Diliputan media SANGAT bergengsi untuk hal MEMALUKAN!



Tulisan di bawah ini diambil dari The Economist. Sebuah tragedi yang hampir semua dari kita tahu versi Indonesianya yang dan sekarang diliput oleh media bergengsi ini. Sebuah cerita di banyak sekolah di Indonesia yang sudah kita dengar lama akhirnya terkuak dengan keras yang biasanya lirih saja. It's about time. Memang kebusukan ini HARUS diakhiri, SEKARANG!


More cheating, or else!

Scandals in the classroom


IT IS not exactly unusual for children to cheat at school.
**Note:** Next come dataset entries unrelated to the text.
Hf 5.884 6.89 23.663
N -0.574 4.809 24.019
N 0.322 11.929 23.995
Hf -1.514 2.78 24.303
Hf -0.588 9.87 24.261
N 3.994 7.843 24.584
N -1.556 7.86 24.566
Hf -2.467 5.795 24.87
Hf 3.063 5.802 24.881
N 2.159 3.745 25.136
N 3.082 10.835 25.161
Hf 1.274 1.714 25.472
Hf 2.166 8.815 25.473
N -4.304 6.777 25.766
N 1.235 6.763 25.754
Hf 0.298 4.714 26.011
Hf 1.234 11.807 26.026

One form of the boundary (42 Hf and 42 N atoms), relaxed in r2SCAN:
84
Lattice="5.5424 0 0 0.9237 7.0953 0 0 0 26.8188" pbc="T T T"
N 5.795 2.549 0.14
Hf 4.917 0.508 0.496
N 4.869 5.532 0.696
Hf 3.942 3.473 0.999
N 3.048 1.465 1.374
Hf 3.076 6.519 1.66
N 2.122 4.458 1.896
Hf 1.158 2.432 2.229
N 0.303 0.379 2.583
Hf 5.798 5.402 2.772
N 4.872 3.382 2.984
Hf 3.966 1.382 3.438
N 4.014 6.401 3.764
Hf 3.038 4.303 4.004
N 2.072 2.328 4.301
Hf 1.213 0.297 4.524
N 1.272 5.272 4.753
N 4.321 4.119 5.616
N 5.125 1.104 5.717
Hf 5.127 6.142 5.659
Hf 0.632 3.167 5.884
Hf 3.544 4.22 7.477
N 4.407 6.237 7.698
Hf 4.502 1.12 7.873
N 5.31 3.191 8.189
Hf 0.704 5.224 8.628
N 0.653 0.246 8.888
Hf 1.586 2.268 9.087
N 2.531 4.314 9.492
Hf 3.425 6.396 9.652
N 3.46 1.291 9.997
Hf 4.366 3.336 10.286
N 5.273 5.407 10.618
Hf 5.269 0.336 10.916
N 0.678 2.385 11.179
Hf 1.611 4.443 11.492
N 2.497 6.492 11.804
Hf 2.512 1.419 12.069
N 3.451 3.458 12.351
Hf 4.358 5.519 12.678
N 4.348 0.475 12.996
Hf 5.28 2.516 13.266
N 0.671 4.546 13.55
Hf 1.549 6.588 13.906
N 1.597 1.563 14.106
Hf 2.524 3.622 14.408
N 3.418 5.63 14.784
Hf 3.39 0.577 15.07
N 4.344 2.637 15.306
Hf 5.308 4.663 15.638
N 6.163 6.717 15.993
Hf 0.668 1.694 16.181
N 1.594 3.713 16.393
Hf 2.5 5.713 16.848
N 2.452 0.695 17.174
Hf 3.428 2.792 17.413
N 4.395 4.768 17.71
Hf 5.253 6.798 17.933
N 5.194 1.823 18.162
N 2.145 2.976 19.025
Hf 1.339 0.954 19.068
N 1.341 5.991 19.127
Hf 5.834 3.928 19.293
Hf 2.923 2.875 20.887
N 2.059 0.858 21.108
Hf 1.964 5.975 21.282
N 1.156 3.905 21.599
Hf 5.762 1.871 22.038
N 5.813 6.849 22.297
Hf 4.88 4.827 22.496
N 3.935 2.781 22.901
Hf 3.041 0.7 23.061
N 3.006 5.804 23.406
Hf 2.101 3.76 23.695
N 1.194 1.688 24.027
Hf 1.197 6.759 24.325
N 5.788 4.71 24.588
Hf 4.855 2.652 24.901
N 3.969 0.603 25.214
Hf 3.954 5.676 25.478
N 3.015 3.638 25.761
Hf 2.108 1.577 26.088
N 2.118 6.62 26.405
Hf 1.186 4.579 26.675

One form of the boundary (42 Hf and 42 N atoms), relaxed in r2SCAN:
84
Lattice="5.5424 0 0 0.9237 7.0953 0 0 0 26.5497" pbc="T T T"
N 3.823 2.011 0.243
Hf 3.812 7.062 0.508
N 2.895 4.986 0.828
Hf 1.97 2.923 1.129
N 1.047 0.907 1.376
Hf 1.076 5.985 1.743
N 5.67 3.936 1.958
Hf 4.745 1.856 2.312
N 4.736 6.918 2.59
Hf 3.842 4.874 2.878
N 2.922 2.832 3.176
Hf 1.997 0.782 3.479
N 1.97 5.829 3.78
Hf 1.066 3.832 4.023
Hf 5.696 6.8 4.761
N 4.812 4.735 4.994
Hf 3.791 2.677 5.379
N 2.9 0.695 5.541
Hf 3.001 5.729 5.667
N 1.956 3.586 5.897
Hf 1.342 1.477 6.968
N 1.333 6.54 6.979
Hf 5.866 4.523 7.118
N 4.949 2.558 7.151
N 1.852 3.787 8.467
Hf 2.804 5.804 8.584
N 2.64 0.808 8.745
Hf 3.709 2.761 8.851
N 4.609 4.831 9.299
Hf 5.423 6.931 9.701
N 5.394 1.865 10.042
Hf 0.809 3.884 10.244
N 1.75 5.958 10.524
Hf 1.707 0.92 10.787
N 2.675 2.928 11.151
Hf 3.597 4.99 11.443
N 4.503 7.045 11.699
Hf 4.475 1.967 12.051
N 5.424 4.01 12.352
Hf 0.831 6.072 12.599
N 0.806 1.023 12.908
Hf 1.718 3.056 13.24
N 2.643 5.085 13.517
Hf 2.654 0.033 13.783
N 3.572 2.109 14.103
Hf 4.496 4.172 14.403
N 5.419 6.188 14.651
Hf 5.39 1.11 15.018
N 0.796 3.159 15.233
Hf 1.721 5.239 15.587
N 1.73 0.177 15.865
Hf 2.624 2.221 16.153
N 3.544 4.263 16.451
Hf 4.469 6.313 16.754
N 4.496 1.266 17.054
Hf 5.4 3.263 17.298
Hf 0.77 0.295 18.036
N 1.654 2.36 18.269
Hf 2.675 4.419 18.654
N 3.566 6.4 18.815
Hf 3.466 1.366 18.942
N 4.51 3.509 19.172
Hf 5.125 5.618 20.243
N 5.133 0.556 20.254
Hf 0.6 2.572 20.393
N 1.517 4.537 20.425
N 4.614 3.308 21.742
Hf 3.662 1.291 21.859
N 3.826 6.287 22.02
Hf 2.757 4.334 22.125
N 1.858 2.264 22.574
Hf 1.043 0.164 22.976
N 1.072 5.23 23.317
Hf 5.657 3.212 23.519
N 4.716 1.137 23.798
Hf 4.759 6.175 24.061
N 3.791 4.167 24.425
Hf 2.869 2.105 24.718
N 1.963 0.05 24.974
Hf 1.991 5.129 25.326
N 1.042 3.085 25.627
Hf 5.635 1.024 25.874
N 5.661 6.072 26.183
Hf 4.748 4.04 26.515

One form of the boundary (88 Hf and 88 N atoms), relaxed in r2SCAN:
176
Lattice="6.4661 7.0953 0 -4.6186 7.0953 0 0 0 27.4957" pbc="T T T"
N 0.32 2.561 0.102
N 1.249 9.648 0.109
Hf 0.346 7.609 0.424
Hf 5.895 7.608 0.43
N -0.602 5.558 0.67
N 4.942 5.567 0.687
Hf -0.616 10.622 0.947
Hf -1.563 3.526 0.951
N -1.519 8.584 1.308
N 4.026 8.579 1.329
Hf -2.438 6.514 1.594
Hf 3.108 6.521 1.586
N 2.192 4.476 1.876
N 3.102 11.557 1.894
Hf 1.201 2.468 2.194
Hf 2.132 9.556 2.228
N 0.326 0.419 2.451
N 1.263 7.5 2.479
Hf 1.253 12.532 2.725
Hf 0.319 5.44 2.771
N 0.287 10.505 2.944
N -0.649 3.407 2.967
Hf -0.609 8.488 3.304
Hf 4.927 8.47 3.332
N -1.422 6.384 3.679
N 4.11 6.356 3.697
Hf -2.319 4.284 4.088
Hf 3.169 4.309 4.119
N 2.153 2.365 4.253
N 3.073 9.447 4.274
Hf 2.296 7.338 4.426
Hf -3.214 7.413 4.361
N 1.325 5.297 4.633
N -0.104 11.173 5.742
N -1.058 4.084 5.774
Hf -0.324 6.126 5.759
Hf 5.309 6.074 5.795
N -0.086 0.99 6.049
Hf 0.834 2.989 5.989
Hf 1.783 10.094 6.004
N 0.844 8.057 6.082
N 2.45 12.151 6.874
Hf -3.003 7.17 7.213
Hf 2.602 7.25 7.29
N -2.177 9.25 7.407
N 3.357 9.271 7.424
Hf -2.145 4.133 7.548
Hf 3.454 4.11 7.551
N -1.173 6.201 7.913
N 4.396 6.221 7.921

But Indonesians have learned recently that their teachers add a new twist to a familiar tale: ordering their own pupils to cheat, even if they do not want to. Not surprisingly, the revelation has led to an anxious debate about whether anyone can trust the grades of millions of young men and women who come onto the labour market each year in South-East Asia’s biggest economy.

The scandal came to light at the beginning of June when the mother of a 13-year-old boy in Surabaya, in eastern Java, told the local media that her son had been forced by his teachers to share his answers to a national exam with his classmates. The mother, Siami, first complained to the school but was ignored. So she took her story to a local radio station.
Teachers telling pupils to cheat was bad enough, but the reaction to Siami’s whistle-blowing was worse. Instead of being hailed for her honesty, she found her house surrounded by a mob of neighbours and fellow-parents from the Gadel 2 elementary school, accusing her of “selfishness” and calling her a “disgrace to the school”. She and her family were forced to go and stay with relatives.
Following a probe by the local education authorities the headmaster of the school and two teachers were sacked. The national education ministry does not deny that the teachers ordered the boy, Alifah Ahmad Maulana, to cheat, but they say his actions made no real difference to the school’s results. Despite this rather unconvincing attempt to reassure worried parents, the case merely opened the floodgates.
The past few weeks have seen more parents, pupils and others coming forward with similar stories, contradicting the government’s claim that Alifah’s case was a one-off. In the capital, Jakarta, a team has been set up to investigate allegations of systematic cheating at another state elementary school, SDN 06 Pesanggrahan, after complaints by another angry mother. At a special press conference at the Constitutional Court building on June 16th several people, including teachers, joined Siami in recounting their own tales of mass-cheating, and the bullying and intimidation of pupils and parents who want to come clean.
Teachers defend themselves by saying that they are under enormous pressure to pass everyone on the national tests for the good of the school—and to get more state money. It is too early to say whether these revelations will prompt an overhaul of the way that Indonesia examines its children. Schools in Jakarta have been merrily reporting pass rates of 100% for the May exams, but fewer people will now believe them. Alifah, meanwhile, skipped his school’s graduation ceremony, but still hopes to go onto secondary school. His family has returned home—under police guard.